The record shows that sometime after the commission of the crime, the police received information that appellant had committed it. He was by this time serving a sentence of imprisonment at the District Jail, for another offense. Appellant was brought before the United States Commissioner on complaint by the police concerning the instant crime. The Commissioner advised him of his rights, pursuant to Fed.R.Crim.P. 5(b), including the "right to retain counsel," to quote the Rule. Appellant requested that his preliminary hearing be continued for four weeks, to permit him to obtain counsel. The continuance was granted, and he was returned to the District Jail. On the agreed date, the preliminary hearing was conducted. The accused was without counsel. The Government put on Officer Caldwell, who testified that he and Officer Gray had talked with appellant after appellant's first appearance before the Commissioner, while appellant was confined in the Marshal's cell block in the Courthouse to await transportation back to the District Jail. At this interview, Officer Caldwell said, appellant confessed to committing the robbery here in question.

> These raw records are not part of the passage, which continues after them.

Sc 0.005 7.383 -2.789
Sc 7.047 0.007 -2.452
Sc 7.721 4.923 -2.464
Sc 2.117 9.822 -2.479
Sc 2.804 4.899 -2.449
Sc 0 2.458 -2.121
Sc 4.923 7.372 -2.115
O 8.56 0.977 -1.385
O 1.279 3.979 -1.385
O 6.204 5.857 -1.39
O 3.643 8.881 -1.41
O 5.855 1.386 -1.305
O 3.976 3.518 -1.287
O 8.887 6.324 -1.289
O 0.975 8.451 -1.275
O 1.452 1.305 -1.057
O 8.425 3.644 -0.956
O 3.523 6.198 -0.946
O 6.324 8.545 -0.949
Sc 7.357 2.119 -0.014
Sc 4.902 4.908 -0.001
Sc 9.822 4.924 -0.006
Sc 2.457 7.716 -0.002
Sc 4.923 9.828 -0.013

A periodic cell (MoO48Sc31, atomic moments summing to 2.8 μB), relaxed in r2SCAN:
80
Lattice="0 0 -9.8336 0 9.8336 0 9.8336 0 0" pbc="T T T"
O 3.522 1.288 -8.898
O 6.306 3.629 -8.896
O 1.393 6.202 -8.897
O 8.43 8.543 -8.877
O 8.872 1.401 -8.545
O 0.937 3.523 -8.548
O 5.853 6.311 -8.547
O 3.977 8.442 -8.546
O 6.2 0.938 -8.443
O 3.626 3.976 -8.444
O 8.542 5.855 -8.444
O 1.29 8.872 -8.435
Sc 4.916 2.458 -7.727
Sc 9.831 7.367 -7.726
Sc 2.805 0.002 -7.378
Sc 7.721 0 -7.371
Sc 2.106 4.917 -7.378
Sc 7.023 4.918 -7.378
Sc 0 2.458 -7.03
Sc 4.913 7.375 -7.026
O 1.286 0.938 -6.313
O 8.543 3.98 -6.313
O 3.626 5.855 -6.311
O 6.202 8.893 -6.31
O 3.974 1.392 -6.208
O 5.854 3.525 -6.208
O 0.938 6.308 -6.206
O 8.894 8.44 -6.204
O 8.441 1.289 -5.858
O 1.392 3.627 -5.86
O 6.308 6.206 -5.857
O 3.522 8.545 -5.857
Sc -0.001 0 -4.918
Sc 4.916 0 -4.92
Sc 2.456 2.108 -4.918
Sc 7.375 2.808 -4.922
Sc 4.916 4.917 -4.92
Sc 9.833 4.916 -4.918
Sc 2.457 7.024 -4.918
Sc 7.375 7.726 -4.92
O 6.31 1.288 -3.981
O 3.525 3.628 -3.981
O 8.439 6.206 -3.979
O 1.391 8.543 -3.98
O 0.937 1.394 -3.634
O 8.893 3.525 -3.633
O 3.977 6.307 -3.629
O 5.856 8.441 -3.63
O 3.629 0.94 -3.528
O 6.206 3.978 -3.527
O 1.288 5.854 -3.526
O 8.544 8.896 -3.525
Sc 4.919 2.457 -2.812
Sc 9.83 7.375 -2.81
Sc 2.108 0 -2.469
Sc 2.806 4.913 -2.46
Sc 7.726 4.917 -2.46
Sc 7.026 9.832 -2.46
Sc 0 2.466 -2.113
Sc 4.916 7.376 -2.11
O 8.542 0.961 -1.404
O 1.288 3.978 -1.393
O 6.205 5.856 -1.396
O 3.63 8.895 -1.397
O 5.853 1.391 -1.291
O 3.979 3.523 -1.291
O 8.895 6.311 -1.29
O 0.959 8.432 -1.294
O 1.4 1.29 -0.962
O 8.438 3.631 -0.941
O 3.525 6.203 -0.943
O 6.31 8.545 -0.94
Mo 9.832 -0.001 -0.003
Sc 7.367 2.11 -0.003
Sc 2.456 2.806 -0.001
Sc 4.916 4.917 -0.002
Sc 9.831 4.917 -0.002
Sc 7.375 7.026 -0.004
Sc 2.465 7.722 -0.002
Sc 4.915 9.832 -0.003

A periodic cell (MoO48Sc31, charge +2, atomic moments summing to 0.9 μB), relaxed in r2SCAN:
80
Lattice="0 0 -9.8336 0 9.8336 0 9.8336 0 0" pbc="T T T"
Sc 2.481 2.828 -9.798
O 8.511 8.604 -9.007
O 3.538 1.294 -8.904
O 6.319 3.626 -8.9
O 1.386 6.238 -8.894
O 9.003 1.321 -8.608
O 5.852 6.319 -8.556
O 0.931 3.54 -8.54
O 3.936 8.441 -8.547
O 1.227 9.003 -8.515
O 6.238 0.94 -8.448
O 3.626 3.983 -8.438
O 8.542 5.898 -8.445
Sc 4.926 2.469 -7.723
Sc 0.002 7.341 -7.718
Sc 2.827 0.036 -7.356
Sc 2.113 4.928 -7.365
Sc 7.022 4.931 -7.37
Sc 7.714 9.83 -7.343
Sc 0.036 2.48 -7.008
Sc 4.903 7.368 -7.027
O 1.294 0.931 -6.298
O 8.553 3.98 -6.323
O 3.622 5.861 -6.305
O 6.207 8.898 -6.322
O 3.981 1.396 -6.21
O 5.858 3.531 -6.214
O 0.933 6.32 -6.209
O 8.891 8.444 -6.241
O 8.44 1.29 -5.901
O 1.396 3.627 -5.854
O 6.302 6.211 -5.862
O 3.512 8.553 -5.856
Sc 4.915 -0.001 -4.919
Sc 9.832 -0.001 -4.92
Sc 2.469 2.113 -4.91
Sc 7.366 2.81 -4.933
Sc 4.915 4.917 -4.918
Sc 9.832 4.917 -4.92
Sc 2.465 7.024 -4.905
Sc 7.363 7.72 -4.93
O 6.318 1.28 -3.982
O 3.528 3.622 -3.977
O 8.435 6.206 -3.984
O 1.39 8.543 -3.939
O 0.94 1.387 -3.597
O 8.898 3.513 -3.629
O 3.973 6.302 -3.625
O 5.851 8.437 -3.629
O 3.625 0.935 -3.516
O 6.21 3.971 -3.533
O 1.278 5.852 -3.516
O 8.537 8.901 -3.541
Sc 4.927 2.466 -2.812
Sc 9.796 7.352 -2.83
Sc 2.118 0.002 -2.495
Sc 2.81 4.903 -2.468
Sc 7.717 4.904 -2.473
Sc 7.005 9.797 -2.483
Sc 9.83 2.492 -2.12
Sc 4.904 7.364 -2.117
O 1.289 3.935 -1.394
O 6.205 5.85 -1.4
O 3.594 8.893 -1.39
O 8.604 0.83 -1.324
O 5.896 1.392 -1.293
O 3.979 3.513 -1.282
O 8.899 6.293 -1.298
O 0.829 8.512 -1.231
O 8.444 3.594 -0.944
O 3.512 6.207 -0.938
O 6.294 8.538 -0.935
O 1.321 1.228 -0.831
Mo 0 0.001 -0.002
Sc 4.915 0 -0.003
Sc 7.339 2.118 0
Sc 4.915 4.917 -0.003
Sc 9.832 4.916 -0.002
Sc 7.351 7.005 -0.04
Sc 2.492 7.715 -0.006

A periodic cell (MoO48Sc31, charge +3), relaxed in r2SCAN:
80
Lattice="0 0 -9.8336 0 9.8336 0 9.8336 0 0" pbc="T T T"
O 6.31 3.642 -8.891
O 1.381 6.265 -8.873
O 8.498 8.549 -8.893
O 3.386 1.171 -8.739
O 8.887 1.398 -8.554
O 0.923 3.559 -8.556
O 5.831 6.337 -8.553
O 3.925 8.527 -8.475
O 6.178 0.949 -8.445
O 3.621 3.928 -8.442
O 8.531 5.864 -8.43
O 1.404 9.021 -8.344
Sc 4.964 2.509 -7.72
Sc 9.792 7.328 -7.699
Sc 2.109 4.918 -7.377
Sc 7.025 4.918 -7.376
Mo 2.817 9.831 -7.38
Sc 7.729 9.832 -7.378
Sc 9.793 2.504 -7.056
Sc 4.963 7.326 -7.036
O 1.408 0.812 -6.413
O 3.922 1.304 -6.282
O 8.533 3.971 -6.326
O 3.621 5.908 -6.31
O 6.178 8.885 -6.309
O 5.83 3.496 -6.202
O 0.923 6.277 -6.197
O 8.886 8.435 -6.2
O 3.382 8.661 -6.019
O 8.497 1.285 -5.864
O 1.381 3.571 -5.881
O 6.308 6.193 -5.862
Sc 4.992 0.015 -4.872
Sc 2.464 2.127 -4.881
Sc 7.39 2.805 -4.916
Sc 4.915 4.922 -4.907
Sc 9.82 4.897 -4.911
Sc 2.4 6.981 -4.887
Sc 7.382 7.703 -4.916
Sc 9.8 9.794 -4.88
O 6.32 1.279 -3.993
O 3.517 3.62 -3.988
O 8.447 6.2 -3.976
O 1.416 8.539 -3.979
O 0.954 1.39 -3.666
O 3.647 0.932 -3.553
O 8.89 3.513 -3.634
O 3.967 6.318 -3.636
O 5.851 8.446 -3.632
O 6.199 3.97 -3.533
O 1.29 5.841 -3.53
O 8.556 8.891 -3.519
Sc 4.919 2.473 -2.804
Sc 0 7.359 -2.792
Sc 2.13 0.001 -2.46
Sc 7.041 0 -2.46
Sc 2.817 4.916 -2.46
Sc 7.713 4.915 -2.462
Sc 9.832 2.475 -2.128
Sc 4.919 7.361 -2.117
O 8.555 0.946 -1.401
O 1.29 3.991 -1.39
O 6.199 5.86 -1.389
O 3.648 8.904 -1.37
O 5.851 1.39 -1.289
O 3.966 3.514 -1.285
O 8.889 6.319 -1.288
O 0.954 8.445 -1.255
O 1.416 1.298 -0.941
O 8.447 3.634 -0.945
O 3.517 6.214 -0.934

The Commissioner ordered appellant held for trial. Counsel was later appointed by the District Court, and represented him at his trial. The officers testified at the trial concerning the oral confession described above. Appellant took the stand and offered an alibi. He denied having confessed to the officers.


On appeal, appellant's present court-appointed lawyer (who did not represent him at the trial) urges an important and novel point — namely, that the failure to assign counsel in the preliminary proceedings before the United States Commissioner violated his constitutional rights under the Fifth and Sixth Amendments, and that the confession obtained by the police must accordingly be excluded. But the points now made were not raised in the District Court. No objection of any kind was made to the introduction of appellant's oral confession. The District Court was not told of the fact that appellant lacked counsel at the preliminary proceedings, nor was any relief asked on that score. Certainly, in view of the admitted fact that the Commissioner did exactly what Rule 5(b) required him to do, we cannot say that there was "plain error" under Fed. R.Crim.P. 52(b).